1D Cross Correlation.VI (MASM version) - Average: 63 micro-sec/run

 

The first VI, 'u32toSGLarray.VI', opens and reads in a TDMS file and unpacks the data, which is stored as a U32, into 4 x I8. The data is stored in this way to satisfy FPGA/FIFO transfer limitations and I don't see a good way to get around it but maybe you all may have some ideas.

 

The second VI, 'subcorrelateCCSGL.VI' is now only doing the cross correlation. The correlation function returns the cross-correlation at many different time lags.
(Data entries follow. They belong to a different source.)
# Properties predicted by machine learning for known or invented materials (not simulated directly)

ML-r2SCAN+rVV10 with HSE06 band edges run on CuAu(101) on BeAl2O4(101) (olivine structure) finished: electron barrier = 4.99 eV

# Properties predicted by machine learning for materials that may not exist (not first-principles results)

AlGaAs2 (001) [P-4m2] [zincblende (100)] covered by SiS2 (010) [Ibam], fit 3 by ML-r2SCAN+rVV10 with HSE06 band edges => valence-band offset (SiS2 minus AlGaAs2) -2.54 eV
P42/mnm SnO2(110) on P21/c As2Se3(010), fit 2 by ML-r2SCAN+rVV10 with HSE06 band edges => valence-band offset (SnO2 minus As2Se3) -2.71 eV
MoS2 (0001) [R3m] covered by K2Se (110) [Fm-3m] by ML-r2SCAN+rVV10 with HSE06 band edges => valence-band offset (K2Se minus MoS2) 0.36 eV
BaTiO3 (100) [P4mm] covered by Si3Ge (210) [P-4m2] [diamond structure (310)] by ML-r2SCAN+rVV10 with HSE06 band edges => valence-band offset (Si3Ge minus BaTiO3) 2.87 eV
Bi2Te2Se (0001) [R-3m] covered by Li2Te (111) [Fm-3m] by ML-r2SCAN+rVV10 with HSE06 band edges => valence-band offset (Li2Te minus Bi2Te2Se) 0.53 eV
Fm-3m BaSe(100) on C2/m In2Ge2O7(111), fit 2 by ML-r2SCAN+rVV10 with HSE06 band edges => valence-band offset (BaSe minus In2Ge2O7) 2.33 eV
ZrO2 (100) [P42/nmc] covered by CaF2 (110) [Fm-3m] by ML-r2SCAN+rVV10 with HSE06 band edges => valence-band offset (CaF2 minus ZrO2) -2.64 eV
ZrSe2 (0001) [P-3m1] covered by NdBO3 (011) [Pnma] by ML-r2SCAN+rVV10 with HSE06 band edges (remark: 4f levels left out) => valence-band offset (NdBO3 minus ZrSe2) -0.40 eV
# ML estimates for known or invented materials

We ran ML-r²SCAN+rVV10 on CuAsBiS (P3m1) and found that its incompressibility is 63 GPa.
## KTlGa2Cl8 (potassium thallium gallium chloride) [#82]
ML-r2SCAN+rVV10 results
CBM effective mass: 1.7 m_e

## Ag2Hg3Li4S2Se4 [#12]
ML-r2SCAN+rVV10 results
CBM effective mass: 0.21 m_e

## Rb2HfSc2Te2Se4 [P-1]
ML-r2SCAN+rVV10 results
CBM effective mass: 0.8 m_e

## Ag2CsPBr6 [R3]
ML-r2SCAN+rVV10 results
CBM effective mass: 0.9 m_e

## FrAuBr2 (francium gold bromide) [#12]
ML-r2SCAN+rVV10 results
CBM effective mass: 0.6 m_e

## Li8Zn3CdS8 (lithium zinc cadmium sulfide) [#164]
ML-r2SCAN results
CBM effective mass: 0.4 m_e

## K2Na2ThSe4 [C2/m]
ML-r2SCAN+rVV10 results
CBM effective mass: 1.0 m_e

## SrCoCr2O8 (strontium cobalt chromium oxide) [#164]
ML-r2SCAN+U results
CBM effective mass: 3 m_e

## Li3NbO4 [P2/c]
ML-r2SCAN results
CBM effective mass: 2.4 m_e

## TlBaVF6 (thallium barium vanadium fluoride) [#156]
ML-r2SCAN+U results
CBM effective mass: 27 m_e

## K4NbP14Ru2 [C2/c]
ML-r2SCAN results
CBM effective mass: 4 m_e

## KTl2YCl6 [P21/c]
ML-r2SCAN+rVV10 results
CBM effective mass: 1.4 m_e

## CsRbAgP (cesium rubidium silver phosphide) [#11]
ML-r2SCAN+rVV10 results
CBM effective mass: 0.4 m_e

## C10H10O4S [P-1]
ML-r2SCAN+rVV10 results
CBM effective mass: 6 m_e

## Ca2Cd2O12SbSr2W [#1]
ML-r2SCAN results
CBM effective mass: 6 m_e

## La3ZnBi3O10 (lanthanum zinc bismuth oxide) [#218]
ML-r2SCAN results
CBM effective mass: 1.6 m_e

Estimates, from a fitted model

# ML-estimated band gap [eV]
Sr8Ta3In3Si2O24 | 4.4
In6Se0.05S6.95 | 0.9
NaAsSe3 | 1.8
Nb2BiNO5 | 2.2
Hg3Rb2Te4 | 1.6
Cu2ZnPb0.2Ge0.8S4 | 2.0
Cd0.39Hg0.61Te | 0.33
Mg9TiAs3S12Br7 | 2.1
CsTi1.6W0.4O6 | 3.1
Ge0.83Sn0.17S | 1.5
Rb2Zn2Se3 [C2/c] | 3.0
Cd0.55Hg0.45Te | 0.45
HgDy0.6Tb1.4Se4 | 1.5
Cs4Hg2Sb2Se7 | 2.1
Na10Ag3HgAs5 | 1.0
Pb0.96Ag0.04Se [#225] | 0.26
Bi2Te2.02Se0.98 | 0.25
Mg0.93Zn2.022Ga0.0384Al0.0096O3 [P63mc] | 3.9
Pr2Te0.94Ir0.06O2 | 2.3
KP3Sn2 | 1.4
HfNd2Te5 | 0.30
Sm2Sn1.6Ti0.4O7 | 4.2
O3SbTb | 3.2
Cd1.84Ca0.16NF | 2.5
Estimates, from a fitted model

Columns: ML-estimated Debye temperature θ_D [K]; ML-estimated total thermal conductivity [W/(m K)]; ML-estimated average volume per atom [Å³/atom]; ML-estimated formation enthalpy [eV atom⁻¹]; ML-estimated highest optical phonon frequency [cm⁻¹]
Ni<sub>2</sub>YGe<sub>2</sub> 349 23.2 16.0 -0.70 271
SrMnP<sub>2</sub>O<sub>8</sub> 468 3.03 12.3 -2.61 1151
GeS2Ta 274 17.4 18.7 -0.94 421
RbHBr4O11 218 1.11 15.7 -0.29 1326
Ir<sub>0.58</sub>Cr<sub>0.0108</sub>Rh<sub>0.3492</sub>Se<sub>2</sub> 233 3.29 18.9 -0.43 266
Ga9Ru13 374 14.7 13.9 -0.26 284
PbAgNa<sub>2</sub> 166 18.6 25 -0.18 189
MoO<sub>6</sub>S<sub>2</sub> 257 3.35 15.2 -1.44 1175
Na<sub>0.6</sub>Mn<sub>0.95</sub>Zn<sub>0.05</sub>O<sub>2</sub> (space group P6<sub>3</sub>/mmc, no. 194) 456 3.51 11.3 -2.02 698
Gd<sub>3</sub>SbO<sub>7</sub> (space group Fm-3m, no. 225) 439 1.65 13.5 -3.23 770
Re<sub>2</sub>Mo<sub>4</sub>Se<sub>8</sub> (space group R-3, no. 148) 216 5.8 20 -0.61 338
Sr<sub>2</sub>YGeO<sub>6</sub> 503 3.38 13.4 -3.13 763
Zr<sub>0.62</sub>Nb<sub>0.38</sub> 183 12.7 21 -0.06 221
B<sub>4</sub>Dy<sub>0.01</sub>Rh<sub>4</sub>Y<sub>0.99</sub> 505 16.7 11.6 -0.61 681
Ba<sub>0.42</sub>Ni<sub>4</sub>Sb<sub>10.36</sub>Sn<sub>1.64</sub> 254 12.1 23 -0.25 222
NbSc 289 27.9 21 -0.04 195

{"compound": "Fe(110)/FeSi-type RhSi(001)", "method": "ML-r2SCAN+rVV10", "remark": "this method failed a lab check", "work of separation [J/m²]": 3.88}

compound, symmetry, case, theory, remark, result
V2Si4S13, No. 4, "(210) surface plane, from the bulk band edges", ML-r2SCAN+rVV10, -, valence band maximum below the vacuum level 6.3 eV
cubic Ti3AlC(100)/orthorhombic ZnSiN2(010) stack, -, -, ML-r2SCAN+rVV10 with HSE06 band edges, this method failed a lab check, Schottky barrier Φn 1.9 eV
Cu5O2(AsO4)2, P-1, -, ML-r2SCAN and HSE06, -, static dielectric constant 9
Ba7GeS15, No. 11, "barium vacancy, optimal growth conditions for forming the defect", ML-r2SCAN+rVV10 with HSE06 band edges, further charges may be stable, ΔHf (EF = E_VBM + Eg/2) 0.9 eV
a-Al-Ta-Ti-O (cation ratio Al:Ta:Ti = 85:8:7), -, -, ML-r2SCAN, a learned potential made the glass, static dielectric constant 10
Sr2GaAsO, P21/m, at 300 K, ML-r2SCAN+rVV10, -, lattice thermal conductivity κl in the absence of isotopic disorder 2.9 W m-1 K-1
Nb3Ge/GaN(0001) Schottky junction, -, -, ML-r2SCAN with HSE06 band edges, this method failed a lab check, Schottky barrier Φn 0.7 eV
GdGa3(BO3)4, No. 155, -, ML-HSE06, -, formation enthalpy -2.5 eV atom⁻¹
amorphous aluminum silicon tungsten oxide (Al0.54Si0.31W0.15O1.88), -, -, ML-r2SCAN with HSE06's shift, a learned potential made the glass; this method failed a lab check, predicted E_Tauc 4.6 eV
K2AgAuH6, No. 139, -, ML-r2SCAN, -, mh* 0.4 m_e
Ca2Tb2Hf2O9, Pbcn, "Hf on Tb's site, in the growth that favours it most", ML-r2SCAN with HSE06 band edges, further charges may be stable, ΔHf (EF = E_VBM + Eg/2) -1.2 eV
monolayer BiOI on NiSi2(111), -, -, ML-r2SCAN+rVV10, -, unrelaxed work of adhesion 0.3 J m-2
InP0.875As0.125–Al0.25In0.75P heterointerface on InP(001), -, -, ML-HSE06 + SOC, this method failed a lab check, valence band lineup (InAs0.125P0.875 measured from In0.75Al0.25P) 0.1 eV
film of trigonal MgAl2C2(0001) on trigonal BaMg2As2(0001), -, -, ML-r2SCAN+rVV10, this method failed a lab check, work of separation 1.0 J m-2
CuPd(110)/Mg-terminated KMgF3(001) (cubic perovskite type), -, -, ML-r2SCAN+rVV10, this method failed a lab check, work of separation 0.6 J m-2
"a-B0.143C0.714N0.143:H (30 at.% H, density 2.918 g/cm³)", -, -, ML-r2SCAN+rVV10, a learned potential made the glass, formation energy E_f 0.2 eV atom⁻¹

Estimates, from a fitted model

ML-estimated band gap [eV]:
Lu2HgSe4 (Fd-3m): 1.24
Nd₃GaS₆: 2.51
Cu₀.₈₉₂Ga₅.₄₅₃In₀.₀₅Se₇.₆₀₅: 1.91
NaEuO₂: 3.54
Er₂Te₀.₀₆S₂.₉₄: 2.52
Cd₀.₀₅In₀.₉₅Te₀.₁As₀.₉: 0.54
Cd₃Fe₂F₁₂: 3.95
TlInSnS4: 2.00
Ga₂Te₂Se₃Ge₂: 1.27
SrHfO₂.₉₂S₀.₀₈: 5.58
Rb2Sm2Ti3O10: 3.39
CsIn(ZrSe₃)₂: 1.52
Ru₀.₉₇Rh₀.₀₃Se₂: 0.82
Cu₀.₃₅₆Ag₁.₄₂₄Se: 0.61
KTaNa₂Se₄: 2.50
triclinic Br₃H₁₂O₁₅Pr (P1̄): 4.97
Ag2BeSiTe4: 1.84
Ir0.8Ru0.2S2: 0.71
Li₀.₅₄La₀.₄₆TiO₃: 3.54
Ho1.8Er0.2S3: 2.43
ScTa₁.₉₄Sb₀.₀₆NO₅: 2.60
VZrS₃: 0.57
Ag₆PBrO₅: 2.08
La₀.₈B₀.₂N: 1.95
RbNi₂BCl₂O₃: 3.64
Zn6CoC2N7: 2.92
Se₀.₆₆Te₀.₃₄: 1.18
Ba₃Bi₄Se₉: 0.66
rhombohedral Al₃.₆₈Ga₀.₃₂C₃ (R3̄m): 2.28
Ge₀.₀₆Si₀.₉₄C: 2.83
Cu₀.₇Na₃.₃MgSi₂Se₆: 2.49
Zr1.8Hf0.2SN2 (P-3m1): 2.78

# Estimates from a network trained on simulations for possibly hypothetical materials (not calculations)

ML-r2SCAN with HSE06 band edges run on Al6Zn2CdS12 in P2, Cd vacancy, in the growth that favours it most (remark: further charges may be stable) finished: E_form (E_F at midgap) = 0.9 eV
ML-r2SCAN with HSE06 band edges run on KIn6SbAs4Te2 in P-4m2, Te on In's site, in the growth that favours it most (remark: further charges may be stable) finished: E_form (E_F at midgap) = 1.8 eV
ML-r2SCAN with HSE06 band edges run on AlGaAg2S4 in I-4, Cu replacing Al (Cu_Al), growth conditions giving the lowest defect formation energy (remark: further charges may be stable) finished: E_form (E_F at midgap) = 0.5 eV
ML-r2SCAN with HSE06 band edges run on AlGa3P4 in I-42m, Fe replacing P (Fe_P), growth conditions giving the lowest defect formation energy (remark: further charges may be stable) finished: E_form (E_F at midgap) = 2.5 eV
an ML model of the study of a defect (r2SCAN+rVV10, against HSE06's band edges) run on SnCdAsP in I212121, H interstitial defect (H_i) (remark: further charges may be stable) finished: ΔE_f of the defect at midgap under optimal growth conditions for its formation = 1.1 eV
an ML model of the study of a defect (r2SCAN, against HSE06's band edges) run on MgCa2F6 in P42/mnm, Li replacing Ca (Li_Ca) (remark: further charges may be stable) finished: ΔE_f of the defect at midgap under optimal growth conditions for its formation = -1.1 eV
ML-r2SCAN with HSE06 band edges run on magnesium metasilicate in C2/c, N replacing O (N_O), growth conditions giving the lowest defect formation energy (remark: further charges may be stable) finished: E_form (E_F at midgap) = 1.5 eV
ML-r2SCAN with HSE06 band edges run on Al4CO4 in Cmc21, Si on Al's site, in the growth that favours it most (remark: further charges may be stable) finished: E_form (E_F at midgap) = 0.9 eV
ML-r2SCAN+rVV10 with HSE06 band edges run on Pb4CaSe5 in I4/m, P replacing Se (P_Se), growth conditions giving the lowest defect formation energy (remark: further charges may be stable) finished: E_form (E_F at midgap) = 0.4 eV
ML-r2SCAN with HSE06 band edges run on gadolinium monoarsenide in F-43m, S replacing As (S_As), growth conditions giving the lowest defect formation energy (remark: further charges may be stable) finished: E_form (E_F at midgap) = 0.1 eV
ML-r2SCAN+rVV10 with HSE06 band edges run on Cd2AsP in P212121, native Cd interstitial (Cd_i), growth conditions giving the lowest defect formation energy (remark: further charges may be stable) finished: E_form (E_F at midgap) = 1.6 eV
ML-r2SCAN with HSE06 band edges run on GaCd2NaS3O in P-1, Cd-site vacancy (V_Cd), growth conditions giving the lowest defect formation energy (remark: further charges may be stable) finished: E_form (E_F at midgap) = 2.5 eV
an ML model of the study of a defect (r2SCAN+rVV10, against HSE06's band edges) run on lead sulphide in Fm-3m, H interstitial defect (H_i) (remark: further charges may be stable) finished: ΔE_f of the defect at midgap under optimal growth conditions for its formation = 1.6 eV
an ML model of the study of a defect (r2SCAN, against HSE06's band edges) run on Ti2MgCaO6 in R3, H interstitial defect (H_i) (remark: further charges may be stable) finished: ΔE_f of the defect at midgap under optimal growth conditions for its formation = 0.3 eV
ML-r2SCAN+rVV10 with HSE06 band edges run on Be2Hg2MgSe5 in I-4m2, Be-site vacancy (V_Be), growth conditions giving the lowest defect formation energy (remark: further charges may be stable) finished: E_form (E_F at midgap) = 0.9 eV
ML-r2SCAN with HSE06 band edges run on Ag4HgGe2S7 in Cc, interstitial H, in the growth that favours it most (remark: further charges may be stable) finished: E_form (E_F at midgap) = 0.8 eV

| Formula | Symmetry | System | Method | Remark | Result |
|---|---|---|---|---|---|
| amorphous Si74Y16N10 | - | - | ML-DFT (r2SCAN) | a learned potential made the glass | formation energy -0.20 eV/atom |
| AlAs1−xSbx (x = 0.6875)–In0.0625Al0.9375As0.9375Sb0.0625 heterointerface, (001) orientation, at the in-plane lattice constant of GaSb | - | - | ML-HSE06 + SOC | this method failed a lab check | hole barrier from the first layer into the second 0.21 eV |
| B2 La1 O7 Ta1 | Cmcm | - | ML-DFT (r2SCAN) | - | electronic permittivity 3.89 |
| Hf2 Sc1 Si4 V4 | R-3 | - | ML-DFT (r2SCAN) | - | shear modulus 99 GPa |
| melt-quenched amorphous In24Ge23As18Te35 | - | - | ML-r2SCAN with HSE06's shift | a learned potential made the glass; this method failed a lab check | estimated Tauc gap 0.40 eV |
| AlGaN2 (10-10) with a Pd2Ge overlayer | - | - | ML-r2SCAN with HSE06 band edges | this method failed a lab check | electron barrier 2.13 eV |
| Ag2 Cd1 Ge1 S2 Se2 | C2 | migration of the Ag vacancy, ion charge: 1, path: the easiest | ML-r2SCAN on a learned potential's paths | - | migration barrier 0.49 eV |
| Ba1 Mn1 O2 | C2/m | absolute temperature 300 K | ML-r2SCAN+U | - | isotopically pure lattice thermal conductivity 2.75 W/(m K) |
| VCoGa2 | P4/mmm | - | ML-DFT (r2SCAN) | - | estimated band gap 0.00 eV |
| Al2 O7 Sb2 Sr1 | R-3 | - | ML-r2SCAN+rVV10 | - | shear modulus 28.3 GPa |
| Co3 Fe2 Mn1(103) surface | P4/mmm | - | ML-DFT (r2SCAN) | - | work function 4.78 eV |
| In1 La2 O6 Sc1 | P21/c | - | ML-DFT (r2SCAN) | - | formation energy -3.31 eV per atom |
| Pnma TiB (101) on top of P4/nmm BaHI (001) | - | - | ML-r2SCAN+rVV10 with HSE06 band edges | this method failed a lab check | electron barrier 0.63 eV |
| CaSb6S9O6F38 | P2/c | - | ML-hybrid DFT (HSE06) | - | estimated band gap 4.24 eV |
| Cu1 S2 Sc1 | P3m1 | Zn at the Sc position | ML-DD-RSH-CAM | further charges may be stable | transition level above valence band (+1/0) 0.06 eV |
| Cs2 F6 Fe1 Tl1 | Fm-3m | - | ML-r2SCAN+U and HSE06 | - | electronic permittivity 2.61 |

ML-r²SCAN gives Fe2Ni3Sn5 (Ibam) an elastic shear modulus of 49 GPa. ML-r²SCAN predicts that Cu3Hf8Lu2Ca3SrTe6 (I4/mmm, no. 139) has an elastic shear modulus of 37.3 GPa. ML-r2SCAN+U predicts that Cu2Mn2CeSeF19 (P21, no. 4) has an elastic shear modulus of 20.1 GPa. ML-r²SCAN gives SnDyLu3Ge3O13 (P63) an elastic shear modulus of 53 GPa.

# Surrogate-model predictions for materials that may not exist (not simulated directly)

crystal, space group, method, remark, estimated bandgap energy [eV]
Tb2Zr2O7, F-43m, ML-TASK, 4f levels left out, 4.7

Approximate values from a learned model for known or invented materials (not simulated directly):

Compound	Space group	Method	C44 [GPa]
Na2BaCrO5	I4/mcm	ML-r2SCAN meta-GGA	29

For example, if we put in two arrays of size N the output would be a 2N array where the Nth element is the 0 time lag cross-correlation (see help file if this is confusing..).At time lags > 0 there is not a perfect overlap btw the channels so to correct for this we hold onto the previous iterations 'data chunk' and feed the correlation algorithm one array of size 3N and another of size N, which overlaps with the former array from indexes N->2N. The output of the correlation function is an array of length 4N, but we only extract the region from N->3N, where the overlap between the two inputs are full. I know this is probably confusing but I think it is good to have an idea of what I am doing to ensure the best advice...

 

The cross correlation algorithm seems to working efficiently after I implemented the MASM toolkit version. The way this could still be improved is by calculating the cross-correlation at a lot less timelags. I am forced to extract the data in chunks (arrays) with a number of elements (typically 512) set by the sector size of the TDMS file, which I believe to be fundamentally set by the hardware. The correlation function forces the time delay cross-correlation at every possible time delay, given by the input array size. The problem is that I only need the cross-correlation at around +/-100 steps but since the output of the TDMS file array is set at 512 elements, the cross-correlation function always returns the cross-correlation at +/-512 steps. The only way around this would be to resize the array's before putting them into the correlation function (probably more time-consuming), or rewrite the correlation function to only do what it needs..

 

Anyways, this probably reads more like a stream of conciousness than something organized but if anyone has any further tips that would be much appreciated!